=== Your objective ===
In the records below, find the line that contains "level 6.85 eV", then transcribe it and every later line exactly, stopping at the final line.

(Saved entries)
Computed values

* intermetallic NiWNb2Mo4 (space group P4/mmm, #123), 1 + 1 superlattice: r²SCAN (remark: doubtful: it includes the strain energy of another functional's geometry) ΔHf 0.10 eV atom⁻¹
* intermetallic NbW (space group P4/nmm, #129), 2 + 2 superlattice: PBE calculated density 13.52 g/cm3, mean NN distance 2.786 Å, a 3.228 Å, c 6.526 Å, mean bond length at the W site for 8-fold coordination 2.786 Å, mean bond length at the Nb site for 8-fold coordination 2.825 Å
* Mo2S3Se (space group P3m1, #156): PBE+D3(BJ) calculated Eg 0.70 eV; vs observed: Mo2S3Se (alloy, P63/mmc): optical gap 1.79 eV (1 layer, photoluminescence)
* WTe2, sheet, two layers, parallel, Te over Te: r²SCAN electron affinity 3.59 eV
* In4AlGaAs4Sb2 (space group P3m1, #156), 1 + 1 superlattice: r²SCAN volume 28.7 Å^3/atom
* MoSTe, 2D form, two layers, parallel, Te over S: CHGNet 0.3.0+D3(BJ) (machine-learned potential) binding energy per unit area between the two layers 0.524 J/m2
* W2SiGe (space group Pmm2, #25): PBE ΔHf 0.08 eV atom⁻¹
* DyLuIr6B4 (space group P6/mmm), 1 + 1 superlattice: PBEsol total magnetic moment per atom 0.40 μ_B/atom
* lithium vanadium selenide Li2VSe2 (space group Fmm2, #42): SevenNet-l3i5 (machine-learned potential) volume 20.6 Å^3/atom
* ZnGeAsP (space group P-4, #81), 2 + 2 superlattice: PBEsol calculated Eg 0.78 eV
* molybdenum telluride MoTe2, 2D form, two layers, turned 180°, Te over a hollow: LDA calculated Eg 1.07 eV
* intermetallic TaNbW4 (space group Cmme, #67), 2 + 2 superlattice: MACE-MPA-0 (machine-learned potential) bulk modulus B0 320 GPa
* titanium nickel cobalt silicide TiNiCo2Si2 (space group Pmc21, #26), 1 + 1 superlattice: PBEsol volume 11.8 Å^3/atom
* GaBiSb2Se6 (space group P1, #1), 1 + 1 superlattice: PBE mean bond length at the Ga site for 3-fold coordination 2.432 Å
* Ba2Cd2BiAsF2 (space group P4mm), 1 + 1 superlattice: PBE ΔHf -1.80 eV atom⁻¹
* WSeTe, 2D form, two layers, turned 180°, Se over Te: r2SCAN+rVV10 (remark: doubtful) valence band maximum below the vacuum level 4.09 eV
* NbWCN (space group Pmm2, #25): r²SCAN DOS within ~0.4 eV of EF 0.132 states/eV per atom
* rock salt PbSe: PBE volume 30.1 Å^3/atom; vs observed: volume 28.71 Å³/atom (diffraction)
* BiSbSe3, 2D form, two layers, parallel, Se over Sb: PET-OMat-S+D3(BJ) (machine-learned potential) binding energy per unit area between the two layers 0.342 J/m2
* MgCdO2 (space group P-4m2): SevenNet-0 (machine-learned potential) volume 14.5 Å^3/atom
* Hf2Ti2CN (space group I-4m2, #119), 1 + 1 superlattice: AM05 ΔHf -1.05 eV atom⁻¹
* Si4C2SnGe (space group Pm, #6), 3 + 3 superlattice: PBE calculated density 3.997 g/cm3, mean NN distance 2.058 Å, a 7.287 Å, b 3.641 Å, c 15.39 Å, cell angle beta (conventional cell) 90.12 degrees
* Ti2Cr2CN3 (space group Cmmm, #65), 1 + 1 superlattice: MACE-MPA-0 (machine-learned potential) G_VRH 116.0 GPa, Young's modulus (Voigt–Reuss–Hill average) 297.2 GPa, maximum zone-centre vibrational frequency of the computational cell 529.2 cm⁻¹, Poisson's ratio νH in the Hill approximation 0.282, aggregate compressional wave velocity VP 7.958 km/s, transverse wave speed cT in a polycrystalline solid 4.388 km/s
* Bi2SeTe2, 2D form: HSE06@PBE (remark: doubtful) electron affinity 4.58 eV
* intermetallic SrPt2 (space group Fd-3m, #227): PBE (remark: doubtful) DOS within ~0.4 eV of EF 0.561 states/eV per atom
* vanadium telluride VTe2, 2D form, two layers, turned 180°, Te over a hollow: rev-vdW-DF2 work function Φ 5.18 eV
* HfZrN2 (space group P-6m2): PBE DOS within ~0.4 eV of EF 0.256 states/eV per atom
* intermetallic Y2Ag2MgSn (space group P3m1, #156), 1 + 1 superlattice: PET-MAD-S 1.6 (machine-learned potential) G_VRH 27.43 GPa, Young's modulus (Voigt–Reuss–Hill average) 71.81 GPa, maximum zone-centre vibrational frequency of the computational cell 246.3 cm⁻¹, Poisson's ratio νH in the Hill approximation 0.309, aggregate compressional wave velocity VP 3.991 km/s, transverse wave speed cT in a polycrystalline solid 2.098 km/s
* cubic HfO2 (space group Fm-3m): revPBE CBM effective mass 0.84 m0
* matlockite-type BaFBr (space group P4/nmm): revPBE (remark: doubtful) hole conductivity effective mass (directional harmonic mean) 1.597 m0
* SnS2, sheet, two layers, parallel, S over S: LDA valence band maximum below the vacuum level 6.85 eV
* tungsten nitride W2N (space group R-3m, #166): r2SCAN+rVV10 DOS within ~0.4 eV of EF 0.530 states/eV per atom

=== Problem solution ===
* SnS2, sheet, two layers, parallel, S over S: LDA valence band maximum below the vacuum level 6.85 eV
* tungsten nitride W2N (space group R-3m, #166): r2SCAN+rVV10 DOS within ~0.4 eV of EF 0.530 states/eV per atom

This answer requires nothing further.